Saturday, April 5, 2014

The Benefits of Austerity: Basket-Case Kansas

Austerity kills.  But it never even hurts the ones who benefit from it.

Digby:

When right wing ideologue Sam Brownback became governor of Kansas the first thing he did was enact tax cuts and an austerity budget. He wanted to unleash the "job creators." How's that working out for them? Read this report and weep:
As other states consider large tax cuts, they should heed these key lessons from Kansas:
Deep income tax cuts caused large revenue losses. 
SNIPKansas’ tax cuts this year are costing the state about 8 percent of the revenue it uses to fund schools, health care, and other public services, a hit comparable to a mid-sized recession. State data show that the revenue loss will rise to 16 percent in five years if the tax cuts are not reversed.

The large revenue losses extended and deepened the recession’s damage to schools and other state services. Most states are restoring funding for schools after years of significant cuts, but in Kansas the cuts continue. Governor Sam Brownback recently proposed another reduction in per-pupil general school aid for next year, which would leave funding 17 percent below pre-recession levels. Funding for other services — colleges and universities, libraries, and local health departments, among others — also is way down, and declining.

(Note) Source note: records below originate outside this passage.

First-principles data

We ran r²SCAN on Ag in an interstitial position in gallium trifluoride in Cmcm, #63 and found that its volume that one added Ag atom takes up is 6.5 Å³ and its change of the cell's net moment with one Ag atom added is 0.81 μB.
When Ag in an interstitial position in Mg$_{10}$Cd$_{4}$SnTe$_{16}$ in Imm2, #44 is calculated with r2SCAN+rVV10, the volume that one added Ag atom takes up is 27.2 Å³ and the change of the cell's net moment with one Ag atom added is 0.00 μB.
When Ag in an interstitial position in TiTa(PO$_{4}$)$_{3}$ in R$\bar{3}$, #148 is calculated with r²SCAN, the volume that one added Ag atom takes up is 7.5 Å³ and the change of the cell's net moment with one Ag atom added is 1 μB.
When Ag in an interstitial position in Mg$_{2}$GeTe$_{4}$ in Pnma, #62 is calculated with r2SCAN+rVV10, the volume that one added Ag atom takes up is 13.3 Å³ and the change of the cell's net moment with one Ag atom added is 0.00 μB.
When Ag in an interstitial position in Mg$_{2}$SnSe$_{4}$ in P2/m, #10 is calculated with r2SCAN+rVV10 (remark: in a cell of 49 atoms), the volume that one added Ag atom takes up is 8.5 Å³.
We ran r2SCAN+rVV10 on Ag in an interstitial position in Mg$_{4}$In$_{4}$SiTe$_{12}$ in P3, #143 and found that its volume that one added Ag atom takes up is 20.4 Å³ and its change of the cell's net moment with one Ag atom added is 0.00 μB.
When Ag in an interstitial position in Mg$_{16}$GeTe$_{18}$ in P3, #143 is calculated with r2SCAN+rVV10 (remark: in a cell of 35 atoms), the volume that one added Ag atom takes up is 23.3 Å³.
When Ag in an interstitial position in Mg$_{16}$SnTe$_{18}$ in P3, #143 is calculated with r2SCAN+rVV10 (remark: in a cell of 35 atoms), the volume that one added Ag atom takes up is 25.3 Å³.
When Ag in an interstitial position in Hg$_{11}$Cd$_{15}$Te$_{20}$Se$_{6}$ in R3m, #160 is calculated with r2SCAN+rVV10, the volume that one added Ag atom takes up is 45.0 Å³ and the change of the cell's net moment with one Ag atom added is 0.00 μB.
We ran r²SCAN on Ag in an interstitial position in TlHfF$_{7}$ in P2$_{1}$, #4 and found that its volume that one added Ag atom takes up is 25.1 Å³ and its change of the cell's net moment with one Ag atom added is 0.00 μB.
When Ag in an interstitial position in ordered ZrSe$_{0.75}$S$_{1.25}$ in R3m, #160 is calculated with r2SCAN+rVV10, the volume that one added Ag atom takes up is 10.1 Å³ and the change of the cell's net moment with one Ag atom added is 0.00 μB.
When Ag in an interstitial position in Cd$_{14}$GeTe$_{16}$ in I$\bar{4}$2m, #121 is calculated with r2SCAN+rVV10, the volume that one added Ag atom takes up is 17.9 Å³ and the change of the cell's net moment with one Ag atom added is 0.00 μB.
We ran r2SCAN+rVV10 on interstitial Ag in Cd30SnSe21S11 in Cm and found that its volume that one added Ag atom takes up is 26.7 Å³ and its change of the cell's net moment with one Ag atom added is 0.87 μB.
We ran r2SCAN+rVV10 on Ag in an interstitial position in HgCd$_{2}$Se$_{2}$S in Cmc2$_{1}$, #36 and found that its volume that one added Ag atom takes up is 17.7 Å³ and its change of the cell's net moment with one Ag atom added is 0.00 μB.
When interstitial Ag in Hg2ScIn3Sn2S12 in Imm2 is calculated with r2SCAN+rVV10, the volume that one added Ag atom takes up is 9.4 Å³ and the change of the cell's net moment with one Ag atom added is 0.00 μB.
We ran r2SCAN+rVV10 on Ag in an interstitial position in ordered SnSe$_{0.75}$S$_{1.25}$ in R3m, #160 and found that its volume that one added Ag atom takes up is 13.2 Å³ and its change of the cell's net moment with one Ag atom added is 0.00 μB.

The tax cuts delivered lopsided benefits to the wealthy. Kansas’ tax cuts didn’t benefit everyone. Most of the benefits went to high-income households. Kansas even raised taxes for low-income families to offset a portion of the revenue loss; otherwise the cuts to schools and other services would have been greater still.

Kansas’ tax cuts haven’t boosted its economy. 
SNIP

There’s little evidence to suggest that Kansas’ tax cuts will improve its economy in the future. 
SNIP
Not that there hasn't been ample evidence already that austerity and tax cuts are a lethal, counterproductive combination in an economic slump. Common sense should have told anyone that. But by 2012, there was hardly anyone left who was willing to experiment any more with people's lives. Four long years of recession had left the austerians with nothing more than empty bloviation. But not Kansas. They just kept cutting.

Well, not entirely. There were some people who had to pay up:


I guess that lowest 20% weren't creating enough jobs.